Ever since I saw this painting at the Art Institute of
Chicago, where I was simply drawn in. It is in the same gallery as Night Hawk and Georgia O’Keefe, whose
subject matter is somewhat similar. There was something about Cash Entry Mines, New Mexico, 1920 that
spoke to me. Maybe it was how big nature is or the color palette: dun, washed
red, faded black lines, sand colors. We can never know exactly what will touch
us, but I suspect it has to do with peace.
I bought at a library sale a monograph about Hartley and I
learned that while living one summer in Nova Scotia with a local family the
family lost 2 sons and another family member. Their boat was caught in a storm
and the lads were lost at sea. This was devastating not only to the family but
to Hartley. He loved the young men. His pictures after this were haunted with
images referring to them, the family, and Nova Scotian fishermen, the sea. He
could not bring them back; they resided in his memory.
But back to Cash Entry
Mines, New Mexico. I learned from reading this biography that Hartley
painted this and a series of other New Mexico paintings while in Berlin. He
wrote to a friend that he saw New Mexico in his mind. He was last there 4 years
prior. Here he was—an expat living the life of an artist in Germany, traveling
the continent observing art in all sorts of galleries, yet he couldn’t shake
the one summer he spent in the US southwest. Whatever his experiences were in
Berlin in the 1920s it unleashed memories. Berlin in the winter: grey monuments
stained with city soot, walls closing in, leaden skies, sun late and early set.
Deep in his blood stirs a restlessness for elsewhere: open skies, rust-colored
canyons, dry arroyos, flattop mesas, islands of sage, air!, a wind-bent
cypress—it’s tendril roots threading over bare rock.
The art he was able to produce as a stranger in a strange
land was “new”. He sparked. The landscapes contained a vitality, a sensualness,
a simplicity. “A certain coming toward repose . . ” He wrote that there was
little of “me” in the new work. Just “good old fashioned honest painting.”
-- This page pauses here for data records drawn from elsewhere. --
Simulation summary

| Compound | Symmetry | Case | Theory | Remark | Phonon-limited resistivity at 300 K [μΩ cm] | experimental value |
|---|---|---|---|---|---|---|
| ZnPdRhMg | F-43m, #216 | - | r²SCAN | - | 4.9 | - |
| WSc2C2 | C2/c, #15 | - | r²SCAN | - | 33.8 | - |
| Sn2MoNb5 | P-4m2, #115 | - | PBEsol | doubtful | 172.0 | - |
| TaAu | P4/mmm | on the lattice of TaPt | PBEsol | - | 10.6 | - |
| InHf2B2 | Cmmm, #65 | lattice fixed to that of Ti2InB2 | PBEsol | - | 12.9 | - |
| YNi2B2C (yttrium nickel borocarbide) | I4/mmm, #139 | biaxial ε_∥ = -2.4%, (100) plane | PBEsol | - | 21.3 | unstrained YNi2B2C (I4/mmm): resistivity = 50 μΩ cm (polycrystal, 300 K, four-probe) |
| CaPdPtGa2 | I-4m2 | on the lattice of CaPdCuGa2 | PBEsol | - | 22.1 | - |
| GaAuCaBa | R3m, #160 | - | PBEsol | - | 57.2 | - |
| Al6PdCa | P4/mmm, #123 | - | r²SCAN | - | 12.0 | - |
| Mo2TiNb | Imm2, #44 | lattice fixed to that of NbWMo2 | PBEsol | - | 13.0 | - |
| L12 AgCu3 | Pm-3m, #221 | - | r²SCAN | - | 2.6 | - |
| InTi4SiN2 | P-6m2, #187 | - | PBEsol | - | 31.8 | - |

The collection when exhibited didn’t excite the critics. One
called it a study in liver (referring, I guess, to the color palette). But, as
we like to say, the rest is history. Several Marden Hartleys hang in the Art
Institute, highly collected, highly sought after. Much of his work is on
display in museums all across America. All this to emphasize the power of
recollection, the creative buoyancy behind memories—they will surface in the
most unlikely of places and at the most inconvenient times, but if we listen to
them, let them push and guide us, we might discover something NEW.